Cee Posted February 19, 2011 Posted February 19, 2011 Do your best effort not to get sucked in by gossip and drama surrounding your ex. It's best to remember that you are no longer connected and his life is not your business. I got sucked into drama around my ex because he relapsed on drugs, got in trouble with the law, and then he got paid to marry a woman for her green card. Yes, my ex remarried a woman from Russia. By the time that happened, I didn't care and wanted nothing to do with him ever again. If he died of an OD, sure I'd be sad, but the healthiest thing I could do for myself and him is to live my life well. Take it from me, you will stop caring once you realize your life has become pretty great without him. Sure, you are having feelings and are upset, but try not to run around and gossip and worry. Instead, leave him for dead and move on. If he is using drugs, this is not a battle you should try to wage. You'll end up a bloody mess on the battlefield.
susanfollows Posted February 19, 2011 Posted February 19, 2011 I'm sorry to tell you this but from my experience when this happens the relationships usually do WORK. I've seen lots of friends and family get into similar situations and I seriously can't believe that it did work, but it can. I'm not saying this one is perfect but they'll get to know more about eachother and seriously what girl wouldn't want to move into a house rent free, all she has to do is be his gf, etc. Sounds like she has alot of reasons to stay and very few reasons to leave right now. Try showing up there at his house and seeing her for yourself, call him out on it right then an there if you want him back.

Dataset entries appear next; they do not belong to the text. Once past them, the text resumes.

{"formula": "monoclinic C14H9ClN2O2", "sg": "P21, monoclinic", "xc": "ML-HSE06", "estimated energy gap [eV]": 3.35}
{"formula": "orthorhombic TiTa2ON4", "sg": "Pmma, orthorhombic", "xc": "ML-HSE06", "estimated energy gap [eV]": 1.92}
{"formula": "orthorhombic BaHf4Pd2O11", "sg": "Imm2, orthorhombic", "xc": "ML-HSE06", "estimated energy gap [eV]": 2.59}
{"formula": "tetragonal Be2PbGeP4", "sg": "I-4, tetragonal", "xc": "ML-HSE06", "estimated energy gap [eV]": 0.74}
{"formula": "Zn4Te2SeS", "sg": "I-42m", "xc": "ML-GW (G0W0@r2SCAN)", "estimated energy gap [eV]": 2.39}
{"formula": "SrCaCd2O4", "sg": "Cc", "xc": "ML-HSE06", "estimated energy gap [eV]": 2.55}
{"formula": "cubic Li10B14S25Cl2", "sg": "F23, cubic", "xc": "ML-HSE06", "estimated energy gap [eV]": 3.84}
{"formula": "orthorhombic Tl2U2O7", "sg": "Imma, orthorhombic", "xc": "ML-HSE06", "estimated energy gap [eV]": 2.85}
{"formula": "trigonal Rb2Te6MoS7", "sg": "P-3m1, trigonal", "xc": "ML-HSE06", "estimated energy gap [eV]": 0.75}
{"formula": "tetragonal Ag2BeSiS4", "sg": "I-4, tetragonal", "xc": "ML-DD-r2SCANH with spin-orbit coupling", "estimated energy gap [eV]": 3.84}
{"formula": "tetragonal Sr2MoPtN", "sg": "P4/mmm, tetragonal", "xc": "ML-HSE06", "estimated energy gap [eV]": 0.00}
{"formula": "orthorhombic Sr2VO4", "sg": "Pbca, orthorhombic", "xc": "ML-HSE06", "estimated energy gap [eV]": 2.47}
{"formula": "Tl2Nb4O11", "sg": "Ama2", "xc": "ML-G0W0 with spin-orbit coupling", "estimated energy gap [eV]": 3.36}
{"formula": "rhombohedral ScGaO3", "sg": "R3c, rhombohedral", "xc": "ML-G0W0 with spin-orbit coupling", "estimated energy gap [eV]": 6.30}
{"formula": "monoclinic Mg3Ta2O8", "sg": "C2/c, monoclinic", "xc": "ML-HSE06", "estimated energy gap [eV]": 6.25}
{"formula": "Cs3SnPo3", "sg": "C2/m", "xc": "ML-HSE06", "estimated energy gap [eV]": 1.42}
{"formula": "orthorhombic ZnGa2SiN4", "sg": "Pmn21, orthorhombic", "xc": "ML-G0W0 with spin-orbit coupling", "estimated energy gap [eV]": 4.44}
{"formula": "monoclinic Ba2UO2(PO4)2", "sg": "C2/m, monoclinic", "xc": "ML-HSE06", "estimated energy gap [eV]": 4.14}
{"formula": "tetragonal Ra3(PO4)2", "sg": "I-42d, tetragonal", "xc": "ML-DD-r2SCANH with spin-orbit coupling", "estimated energy gap [eV]": 8.13}
{"formula": "tetragonal Cs4Cd2GeSiTe8", "sg": "P-42m, tetragonal", "xc": "ML-HSE06", "estimated energy gap [eV]": 1.31}
{"formula": "rhombohedral K4La3US8", "sg": "R-3m, rhombohedral", "xc": "ML-HSE06", "estimated energy gap [eV]": 1.16}
{"formula": "Ba4SiSeI2", "sg": "P2/m", "xc": "ML-HSE06", "estimated energy gap [eV]": 0.15}
{"formula": "Mn2ZnCo2SbO11", "sg": "Fdd2", "xc": "ML-HSE06", "estimated energy gap [eV]": 2.36}
{"formula": "monoclinic Mg8PtSi2O14", "sg": "C2/m, monoclinic", "xc": "ML-HSE06", "estimated energy gap [eV]": 4.41}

formula & method & remark & barrier height Φ$_{Bn}$ [eV] \\
\hline
Im$\bar{3}$m Nb(100)/Fm$\bar{3}$m LaN(100) Schottky contact & ML-r²SCAN+rVV10 with HSE06 band edges & this method failed a lab check & -0.51 \\
P4/mmm SrNb$_4$O$_6$(001)/Pmn2$_1$ Ag$_3$PS$_4$(100) Schottky contact & ML-r²SCAN+rVV10 with HSE06 band edges & this method failed a lab check & 0.42 \\
P6$_3$/mmc Ru(0001)/Pnma Tl$_2$BeF$_4$(001) Schottky contact & ML-r²SCAN+rVV10 with HSE06 band edges & this method failed a lab check & 2.17 \\
P6$_3$/mmc Os(0001)/P2$_1$/m V$_2$O$_5$(001) Schottky contact & ML-r²SCAN+rVV10 with HSE06 band edges & this method failed a lab check & 0.27 \\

Author Confused728 Posted February 19, 2011 Author Posted February 19, 2011 I'm really heartsick over this whole thing. I expected him to have a gf but never an engagement so quickly to someone he has known less than 6 months and engaged only after 3! Susan, I don't think it would be right of me to show up at his house and interfere I dont think it would do any good. And I'm assuming i would be rejected by him. If he is engaged there must be a reason for it and i doubt my presence would stop that. I keep questioning where i went wrong.. Maybe i was to stubborn.. maybe it wasn't meant to be.. Maybe he never liked me. Also I used to tell him he was 36 and needed to grow up and settle down. I think after I left him he missed being in in a relationship. He did say this to me last April that being single wasn't what he thought it was going to be. We started talking again but he did something that annoyed me and we kinda of stopped talking again and tried to meet up a few times but it never happened cause i just felt he wanted to be friends.. If he did want me back he never came out and said it specifically not did i for that matter. But now its really tough! I have been depressed and in bed all day. Its really not good and i dont know what to do. I need any advice i can get.